** Opening EXCERPTED TEXT block **

Add GIMPLE switch support to loop unswitching

This patch adds support to unswitch loops with switch statements
based on invariant index.  It furthermore reworks the cost model
to allow an overall budget of statements to be created per original
loop by all unswitching opportunities in the loop.  Compared to
the original all unswitching opportunities in a loop are
pre-evaluated before the first transform which will allow future
changes to select the most profitable candidates first.

To efficiently support switch statements the pass now uses
ranger to simplify switch statements and conditions in loop
copies based on ranges extracted from the recorded set of
predicates unswitched.

gcc/ChangeLog:

	* dbgcnt.def (DEBUG_COUNTER): Add loop_unswitch counter.
	* params.opt (max-unswitch-level): Remove.
	* doc/invoke.texi (max-unswitch-level): Likewise.
	* tree-cfg.cc (gimple_lv_add_condition_to_bb): Support not
	gimplified expressions.
	* tree-ssa-loop-unswitch.cc (struct unswitch_predicate): New.
	(tree_may_unswitch_on): Rename to ...
	(find_unswitching_predicates_for_bb): ... this and handle
	switch statements.
	(get_predicates_for_bb): Likewise.
	(set_predicates_for_bb): Likewise.
	(init_loop_unswitch_info): Likewise.
	(tree_ssa_unswitch_loops): Prepare stuff before calling
	tree_unswitch_single_loop.

** Closing EXCERPTED TEXT block **

#### WORK ITEM
In the patch description on loop unswitching, what is the function tree_may_unswitch_on renamed to?

** Opening RECORDED DATA block **

## 3R-CuInO2
HSE03 results
calculated band gap Eg: 1.32 eV

## SnSiO4 (P21/c)
SCAN results
calculated band gap Eg: 2.81 eV

## Al4P3As (R3m), (11-20) face, 3.9 Å film
PBE+D3 results
calculated band gap Eg: 2.24 eV

## SrCd2Sb2, (11-20)-cut slab, about 9 Å thick, with As for the outermost Sb
WC results
calculated band gap Eg: 0.45 eV

## zincblende BN, (110) face, 19.1 Å film
PBEsol results
calculated band gap Eg: 2.46 eV
experiment: bulk BN (cubic, F-43m): band gap = 6.36 eV

## zincblende CdO, (110) face, 5.4 Å film
HSE06 results
calculated band gap Eg: 1.95 eV
experiment: bulk CdO (phase not stated): band gap = 0.84 eV (low-temperature data where available)

## RbNiFeAs2 (I-4m2), (100) face, 5.7 Å film
LDA results
remark: doubtful
calculated band gap Eg: 0.00 eV

## HfTiSi2O8 (Imm2)
PBEsol results
calculated band gap Eg: 1.85 eV

## cinnabar-type HgSe, (10-10) face, 13.5 Å film
r²SCAN+rVV10 results
calculated band gap Eg: 1.33 eV
experiment: bulk HgSe (F-43m): band gap = 0.0 eV (zero-gap material)

## fcc Rh, (001) face, 11.5 Å film
PW91 results
calculated band gap Eg: 0.00 eV
experiment: bulk Rh (Fm-3m): band gap = 0 eV (a metal, no gap)

## anatase-type ZrO2
HSE06@PBE results
calculated band gap Eg: 5.83 eV
experiment: ZrO2 (phase not stated): band gap = 5.8 eV

## Th2SiGeO8 (I-4m2)
r²SCANh results
calculated band gap Eg: 6.05 eV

** Closing RECORDED DATA block **

#### SOLUTION TO THE PROBLEM
find_unswitching_predicates_for_bb